In 2018, business interruption (BI) topped the Allianz Risk Barometer for the sixth year running, as the key concern for businesses globally. Yet, some reports suggest that many businesses either have insufficient BI cover – or none at all.
It’s estimated that 40% of UK SME businesses lack adequate business interruption cover and that only 17% of risk managers are “extremely confident” that their BI values and limits set are adequate. So, why is business interruption insurance often overlooked and what could be the potential consequences for a company director who decides against taking out a BI policy?
A LACK OF UNDERSTANDING
One suggestion is that many company owners just don’t understand what business interruption insurance is, or what it covers. Others may be unprepared for such events and lack requisite business continuity plans and procedures.
A business interruption event may be anticipated or unanticipated, but the most common causes are fire and explosion, according to a report from Allianz Global Corporate & Specialty. Other triggers include floods and natural catastrophes, as well as disruption arising from human or technical error.
BI insurance provides cover for the earning capacity of the business following an insured event which disrupts normal business activities. This ensures the business can continue to operate despite loss or damage to its capital assets. It’s thought that some business owners mistakenly believe other insurance policies will cover loss of earnings following an event, such as buildings and contents insurance. However, while such policies may cover physical damage, they make no allowance for any financial losses sustained as a result of the event which disrupted business operations.

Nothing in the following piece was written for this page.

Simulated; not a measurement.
{"material": "amorphous SiO₂/largely crystalline HfO₂ with an oxide layer of 75% Ba and 25% Ta", "family": "dipole layers between amorphous silica and largely crystalline hafnia", "design": {"dopant": "Ta", "codopant": "Ba", "share": 75}, "added_cations_1e14_per_cm2": {"Ba": 5.44, "Ta": 1.81}, "method": "Learned potentials made this structure. NEP89 quenched the two films, and PET-MAD relaxed them, and then, with every mass set to 25 u, melted the middle of the stack at 5000 K, held it at 3200 K for 4.5 ps, cooled it to 1400 K in 9 ps and then to 100 K, and relaxed it. r²SCAN at 500 eV (PAW, Γ point, dipole correction) then relaxed it for up to 12 steps, towards 0.12 eV/Å. Atoms tagged 0 stayed where the potentials put them, and those tagged 2 moved as one body. The undoped stacks' and crystalline oxides' values were calculated beforehand in the DFT code, with the same PAW files. A threshold shift is the vacuum step of a blank, which is the same stack with a layer of HfO₂, less this stack's.", "check_against_measurements": "This method missed its check: for six elements, differences between mean shifts were 0.32 V off, where 0.25 was allowed and predicting no change gives 0.44. That supports a large change's direction, and not its size. The other quantities are unchecked. No measured shift was compared for Ba.", "limits": "There is no silicon channel, gate metal or fixed charge, and the layer was put at the interface by hand. The potentials have no explicit long-range electrostatics. PET-MAD's energies favour large dipoles more than r²SCAN's do, so it probably exaggerates differences between layers. The slab's free faces can set its gap. The melt's height is fixed by an assumed volume for each oxide, which the added thickness mostly repeats.", "note": "This is one small glass. Its step scatters from glass to glass by 0.6 to 1.2 V, depending on the layer, so only the mean of many is a prediction. A state's shares are as the DFT code divides it among the atoms, and another division would give other shares.", "zero_of_the_shifts": "The blank only adds HfO₂ to HfO₂, which should shift nothing, yet its vacuum step lies 0.26 ± 0.05 V from that of the stack with no layer, for an unknown cause. So the zero of these shifts is unsure by about that much, and those from the blank were mostly more negative than the measured ones.", "threshold_shift_of_all_cells_V": {"mean": -1.09, "standard_error": 0.079, "cells": 127, "mean_from_the_stack_with_no_layer": -0.825}, "r2SCAN": {"vacuum_step_hafnia_less_silica_eV": -0.683, "slab_gap_eV": 4.022, "highest_filled_state_shares": {"Si": 0.02, "O": 0.95, "Hf": 0.0, "Ba": 0.03, "Ta": 0.0}, "lowest_empty_state_shares": {"Si": 0.01, "O": 0.35, "Hf": 0.05, "Ba": 0.01, "Ta": 0.58}, "threshold_shift_V": -1.229, "largest_force_left_eV_per_angstrom": 0.091, "dopants": {"Ba": {"effective_coordination_number": 5.91, "oxygen_bond_angstrom": 2.74, "share_of_its_oxygens_on_Si": 0.62, "share_of_its_oxygens_on_Hf": 0.45}, "Ta": {"effective_coordination_number": 4.66, "oxygen_bond_angstrom": 1.925, "share_of_its_oxygens_on_Si": 0.6, "share_of_its_oxygens_on_Hf": 0.3}}, "Si_O_Si_bridges": 40, "oxygens_on_one_Si": 16, "O_O_bonds": 0}, "structure_from_the_learned_potentials": {"cell_angstrom": [10.5, 10.5, 30.0], "elements": "Si Si O O O O Si Si O Si Si Si O O Si O O O O O Si Si Si O Si Si O O Si Si O Si O O O O O Si Si O O O O O O O O O O O Si O Si O O O Si O O O Si O O O O O O O O Si Si O O O O O O O O Hf Hf O Hf Hf O O Hf O O Hf Hf O O O Hf O O O O O O O Hf O O Hf Hf Hf Hf O O Hf Hf O O O Hf Hf O O O O O O Hf O O Hf Hf O O O O Hf O O Hf O O O Hf O Hf O Ba O O O Ba O Ba O O O Ba O O Ta Ta O Ba Ba O", "tags": "0101000101110111110101010110000011101111000110111011010110100001100110101222221122222221122112121212111111122221122122211121221212122111112211111111111111111111111", "positions_angstrom": [[0.085, 1.847, 6.424], [1.024, 8.117, 9.397], [5.733, 1.923, 9.087], [10.103, 1.822, 12.128], [9.48, 2.924, 5.793], [9.494, 8.159, 6.364], [8.336, 3.964, 6.42], [2.848, 4.555, 17.306], [6.788, 7.422, 6.135], [0.07, 1.049, 13.517], [6.902, 2.016, 10.247], [2.033, 10.245, 11.516], [6.843, 3.628, 5.846], [1.655, 3.502, 11.784], [4.13, 8.175, 11.436], [0.798, 2.07, 14.504], [3.141, 7.162, 12.249], [9.276, 6.463, 17.147], [8.656, 5.58, 6.316], [0.826, 8.122, 16.473], [0.212, 9.227, 6.716], [0.047, 3.27, 11.584], [4.4, 2.756, 8.692], [9.565, 4.388, 12.322], [8.275, 7.118, 6.796], [8.776, 7.207, 9.919], [2.997, 7.341, 14.951], [4.267, 8.167, 5.353], [3.259, 9.254, 6.103], [3.869, 7.798, 8.472], [1.657, 8.867, 5.992], [5.261, 3.991, 6.106], [6.145, 2.897, 13.444], [8.224, 5.787, 10.478], [1.189, 10.367, 12.914], [4.216, 2.88, 5.482], [5.421, 7.924, 12.386], [5.474, 1.541, 12.852], [8.053, 4.698, 11.615], [3.598, 3.241, 10.009], [1.594, 2.156, 5.875], [10.28, 0.24, 6.228], [2.362, 7.375, 8.9], [4.609, 7.958, 9.901], [1.665, 5.338, 16.554], [8.092, 7.309, 8.417], [8.319, 1.604, 9.554], [9.355, 0.288, 14.216], [7.258, 3.475, 10.908], [3.715, 9.208, 7.674], [6.415, 4.354, 14.029], [8.646, 8.31, 11.04], [5.203, 6.975, 6.032], [7.235, 4.28, 15.384], [8.313, 3.641, 8.001], [5.676, 0.405, 13.923], [9.654, 7.876, 16.385], [0.012, 2.103, 8.026], [10.43, 6.982, 9.732], [4.516, 6.73, 7.472], [3.172, 1.799, 6.152], [5.078, 5.465, 5.407], [3.427, 1.845, 7.763], [2.102, 1.159, 10.748], [10.123, 3.519, 10.047], [3.462, 0.288, 5.596], [4.916, 3.97, 7.719], [3.553, 9.69, 11.647], [6.36, 1.12, 11.492], [9.313, 2.744, 8.894], [2.868, 2.514, 11.265], [0.502, 9.185, 8.334], [9.084, 9.244, 17.094], [4.266, 4.289, 22.834], [1.79, 2.534, 24.592], [4.599, 6.038, 24.646], [9.848, 2.531, 24.646], [1.79, 6.036, 24.593], [5.611, 6.049, 20.851], [9.324, 6.045, 19.29], [3.156, 9.535, 23.119], [7.038, 9.537, 24.59], [5.744, 7.784, 24.22], [0.492, 4.281, 24.221], [4.266, 0.786, 22.835], [1.738, 7.786, 22.633], [0.491, 7.782, 24.22], [7.852, 7.728, 19.044], [10.398, 7.817, 19.113], [0.494, 0.782, 24.222], [8.407, 9.534, 23.119], [9.426, 2.366, 17.112], [5.187, 4.333, 19.03], [9.518, 0.783, 22.834], [4.067, 2.523, 19.205], [6.989, 7.782, 22.633], [2.634, 4.462, 18.978], [1.79, 9.534, 24.592], [0.291, 9.552, 20.811], [7.04, 6.037, 24.593], [0.307, 2.504, 20.666], [5.222, 0.838, 18.774], [6.719, 4.267, 20.516], [5.088, 7.783, 19.027], [5.553, 2.509, 20.672], [1.341, 7.783, 20.557], [1.32, 4.271, 20.555], [3.155, 6.038, 23.119], [5.741, 0.785, 24.221], [4.598, 9.535, 24.646], [7.036, 2.534, 24.591], [4.092, 9.656, 19.159], [9.259, 9.514, 19.256], [9.849, 6.032, 24.644], [1.738, 4.285, 22.636], [2.86, 9.438, 20.807], [8.405, 2.532, 23.12], [8.406, 6.033, 23.119], [4.596, 2.538, 24.647], [8.078, 9.547, 20.958], [2.865, 2.596, 20.889], [5.784, 7.729, 14.994], [9.516, 4.281, 22.835], [8.089, 2.551, 20.908], [3.156, 2.537, 23.119], [6.988, 0.784, 22.635], [2.709, 0.815, 18.956], [5.741, 4.286, 24.222], [9.329, 2.553, 19.085], [6.986, 4.286, 22.636], [8.123, 5.995, 20.986], [1.739, 0.787, 22.634], [9.517, 7.784, 22.832], [6.622, 7.841, 20.567], [7.94, 4.366, 18.913], [2.831, 6.041, 21.043], [6.701, 0.834, 20.479], [3.391, 9.081, 17.186], [4.267, 7.787, 22.832], [9.848, 9.532, 24.646], [1.379, 0.763, 20.509], [0.294, 6.02, 20.815], [4.106, 6.044, 19.5], [5.555, 9.628, 20.648], [6.611, 6.223, 16.989], [1.27, 9.022, 10.739], [2.461, 7.35, 18.857], [7.948, 0.771, 18.913], [0.484, 7.501, 12.888], [3.915, 5.878, 17.267], [7.492, 0.994, 16.167], [3.964, 2.053, 12.359], [10.499, 0.688, 18.948], [7.208, 5.234, 12.88], [1.209, 0.678, 16.63], [10.462, 4.325, 18.968], [9.331, 7.659, 14.818], [4.548, 6.992, 13.917], [2.528, 7.46, 16.859], [3.382, 3.056, 17.123], [9.941, 4.248, 15.57], [7.542, 9.168, 13.173], [4.977, 5.174, 14.155]]}, "structure_after_r2SCAN": {"cell_angstrom": [10.5, 10.5, 30.0], "elements": "Si Si O O O O Si Si O Si Si Si O O Si O O O O O Si Si Si O Si Si O O Si Si O Si O O O O O Si Si O O O O O O O O O O O Si O Si O O O Si O O O Si O O O O O O O O Si Si O O O O O O O O Hf Hf O Hf Hf O O Hf O O Hf Hf O O O Hf O O O O O O O Hf O O Hf Hf Hf Hf O O Hf Hf O O O Hf Hf O O O O O O Hf O O Hf Hf O O O O Hf O O Hf O O O Hf O Hf O Ba O O O Ba O Ba O O O Ba O O Ta Ta O Ba Ba O", "tags": "0101000101110111110101010110000011101111000110111011010110100001100110101222221122222221122112121212111111122221122122211121221212122111112211111111111111111111111", "positions_angstrom": [[0.085, 1.847, 6.424], [1.014, 8.104, 9.394], [5.733, 1.923, 9.087], [10.068, 1.75, 12.03], [9.48, 2.924, 5.793], [9.494, 8.159, 6.364], [8.336, 3.964, 6.42], [2.592, 4.488, 17.181], [6.788, 7.422, 6.135], [0.016, 1.005, 13.44], [6.907, 1.998, 10.233], [2.031, 10.223, 11.492], [6.843, 3.628, 5.846], [1.632, 3.445, 11.775], [4.104, 8.136, 11.405], [0.659, 2.078, 14.428], [3.075, 7.118, 12.15], [9.029, 6.391, 17.046], [8.656, 5.58, 6.316], [0.597, 8.036, 16.338], [0.212, 9.227, 6.716], [0.023, 3.225, 11.574], [4.4, 2.756, 8.692], [9.526, 4.314, 12.333], [8.275, 7.118, 6.796], [8.786, 7.189, 9.91], [2.804, 7.272, 14.831], [4.267, 8.167, 5.353], [3.259, 9.254, 6.103], [3.869, 7.798, 8.472], [1.657, 8.867, 5.992], [5.261, 3.991, 6.106], [6.138, 2.839, 13.392], [8.238, 5.779, 10.497], [1.206, 10.374, 12.895], [4.216, 2.88, 5.482], [5.364, 7.84, 12.38], [5.447, 1.494, 12.804], [8.035, 4.67, 11.609], [3.593, 3.242, 10.004], [1.594, 2.156, 5.875], [10.28, 0.24, 6.228], [2.362, 7.375, 8.9], [4.631, 7.951, 9.884], [1.426, 5.277, 16.412], [8.092, 7.309, 8.417], [8.325, 1.592, 9.54], [9.336, 0.174, 14.122], [7.239, 3.465, 10.877], [3.715, 9.208, 7.674], [6.317, 4.313, 13.972], [8.66, 8.315, 11.007], [5.203, 6.975, 6.032], [7.061, 4.245, 15.364], [8.313, 3.641, 8.001], [5.613, 0.356, 13.878], [9.423, 7.794, 16.287], [0.012, 2.103, 8.026], [10.429, 6.955, 9.692], [4.516, 6.73, 7.472], [3.172, 1.799, 6.152], [5.078, 5.465, 5.407], [3.427, 1.845, 7.763], [2.111, 1.122, 10.694], [10.114, 3.528, 10.042], [3.462, 0.288, 5.596], [4.916, 3.97, 7.719], [3.546, 9.656, 11.632], [6.362, 1.084, 11.463], [9.313, 2.744, 8.894], [2.852, 2.481, 11.236], [0.502, 9.185, 8.334], [8.846, 9.161, 16.986], [3.926, 4.22, 22.72], [1.449, 2.464, 24.477], [4.258, 5.969, 24.531], [9.508, 2.462, 24.532], [1.45, 5.967, 24.478], [5.302, 5.978, 20.751], [9.044, 5.976, 19.193], [2.816, 9.466, 23.004], [6.698, 9.468, 24.476], [5.403, 7.715, 24.106], [0.152, 4.211, 24.107], [3.926, 0.717, 22.72], [1.398, 7.717, 22.519], [0.151, 7.713, 24.106], [7.567, 7.656, 18.934], [10.121, 7.752, 18.996], [0.154, 0.712, 24.107], [8.066, 9.465, 23.004], [9.18, 2.294, 17.01], [4.899, 4.265, 18.928], [9.178, 0.714, 22.719], [3.774, 2.445, 19.093], [6.648, 7.713, 22.519], [2.344, 4.408, 18.844], [1.449, 9.464, 24.477], [-0.025, 9.481, 20.709], [6.7, 5.968, 24.479], [-0.004, 2.432, 20.55], [4.938, 0.76, 18.662], [6.415, 4.193, 20.405], [4.8, 7.712, 18.93], [5.237, 2.433, 20.561], [1.043, 7.715, 20.442], [1.024, 4.2, 20.433], [2.815, 5.968, 23.005], [5.401, 0.715, 24.107], [4.258, 9.465, 24.531], [6.696, 2.464, 24.476], [3.801, 9.586, 19.058], [8.973, 9.443, 19.152], [9.509, 5.963, 24.529], [1.398, 4.216, 22.521], [2.542, 9.366, 20.691], [8.065, 2.462, 23.005], [8.066, 5.963, 23.004], [4.256, 2.469, 24.532], [7.759, 9.478, 20.839], [2.548, 2.542, 20.764], [5.589, 7.663, 14.991], [9.176, 4.211, 22.72], [7.77, 2.479, 20.792], [2.816, 2.468, 23.004], [6.648, 0.715, 22.52], [2.426, 0.743, 18.854], [5.401, 4.217, 24.108], [9.041, 2.481, 18.975], [6.646, 4.217, 22.521], [7.808, 5.93, 20.868], [1.398, 0.718, 22.52], [9.177, 7.714, 22.717], [6.321, 7.772, 20.452], [7.655, 4.296, 18.806], [2.516, 5.97, 20.922], [6.396, 0.761, 20.361], [3.158, 9.03, 17.056], [3.927, 7.717, 22.718], [9.508, 9.463, 24.531], [1.074, 0.689, 20.396], [-0.01, 5.952, 20.7], [3.815, 5.974, 19.403], [5.238, 9.563, 20.545], [6.36, 6.114, 16.959], [1.249, 8.999, 10.74], [2.187, 7.305, 18.731], [7.667, 0.699, 18.801], [0.49, 7.53, 12.992], [3.655, 5.816, 17.161], [7.274, 0.874, 16.087], [3.944, 2.015, 12.33], [10.219, 0.606, 18.833], [7.165, 5.192, 12.865], [0.975, 0.619, 16.53], [10.18, 4.256, 18.851], [9.107, 7.581, 14.72], [4.412, 6.919, 13.863], [2.312, 7.399, 16.746], [3.132, 2.989, 17.013], [9.726, 4.196, 15.488], [7.481, 9.1, 13.107], [4.857, 5.094, 14.036]]}, "run_times": ["melt and quench of 2 cells with the learned potential PET-MAD, 64 runs (163 atoms): 2,052 to 5,131 s each on 4 vCPUs (AMD EPYC, Intel Xeon).", "r²SCAN relaxation, 128 runs (163 atoms): 124 to 1,197 s each on 16 vCPUs (AMD EPYC, Intel Xeon).", "HSE06 single point, 4 runs (163 atoms): 412 to 1,347 s each on 16 vCPUs (AMD EPYC, Intel Xeon)."]}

Identifying the correct sum to be insured under a BI policy is rarely straightforward, but nevertheless an important task.
Firstly, it’s necessary to consider how long it would take the business to fully recover, following a major interruption incident – this is the necessary indemnity period. Then, the gross sum insured needs to be calculated. This is usually the sum of turnover, closing stock and work in progress minus any uninsured working expenses, opening stock and work in progress. “Uninsured working expenses” are costs which vary in direct proportion to turnover, such as the purchasing of materials or freight.
Finally, it’s important to make adjustments for any future business and economic trends. These could include projected business growth or expected rising or falling inflation rates.
Underestimating the sum to be insured could lead to a significant financial shortfall following a business interruption event, leaving a business owner out of pocket. Further, businesses may want to consider any increased cost of working. This relates to additional costs likely incurred to help the business recover following a loss, such as renting alternative premises or additional marketing and advertising activity.
A ‘GRUDGE’ PURCHASE?
Another factor influencing purchasing decisions could be that there is no legal requirement to possess business interruption cover. Insurance is sometimes viewed as a ‘grudge purchase’ and unlike motor insurance or employers’ liability (EL), BI insurance is optional and based on judgement of a business’s requirements and exposure to risk. This involves asking various questions, including, “what types of threats could my business face?” and “could my business continue to operate in the event of a serious business disruption?”
There can be a variety of negative outcomes for businesses following business interruption events. In the worst case scenario a business may never reopen, whilst others remain closed for months. The average period of ‘downtime’ for a small business is more than three months – representing a significant cost in terms of lost revenue and profit, plus the expense of any bank loans required for repairs.
A FALSE ECONOMY
When trying to cut costs and keep spend to a minimum, a business owner may conclude that business interruption insurance is an unnecessary expense. However, by cutting corners in purchasing adequate BI cover, a business owner could fail to see the bigger picture and neglect to take all expenditure into account.
Aside from loss of revenue, a business may still be required to pay ongoing costs including staff wages, utility bills and rent for alternative premises. Saving the cost of a BI policy could result in a paying a hefty price later on.
According to the Chartered Institute of Loss Adjusters (CILA), 43% of business interruption policies have inadequate sums insured. Assessing the correct level of business cover can be complicated so it’s best to contact an insurance professional for advice. Also important is deciding the correct indemnity period – the period during which the insurer will pay losses following the event which gave rise to the claim.
A common mistake is misjudging the time required to get a business back up and running. A 12 month indemnity period may be insufficient time for this and frequently 18-24 months is a more suitable time period. Once a BI policy has been taken out, it’s crucial to review the cover and sum insured on a regular basis to ensure they remain fit for purpose.
MORE THAN JUST A FINANCIAL LOSS
Aside from the financial implications, there are other repercussions following a business interruption event. Prolonged closure of a business could result in customers going elsewhere and advocating other brands, in turn damaging the company’s reputation.
Employees may find themselves out of work for a sustained period of time and have to seek alternative employment. And, there may be implications for meeting certain legal and regulatory requirements.
All these examples support the need for a robust continuity plan, which works hand-in-hand with business interruption insurance. This not only provides reassurance for the business itself, but also its suppliers and customers.
Business interruption is often overlooked as a vital insurance for businesses, due to its status as an optional insurance, coupled with the complexities involved in its calculation. However, it can prove instrumental in the case of a disaster, providing much-needed financial assistance to get a business back on its feet.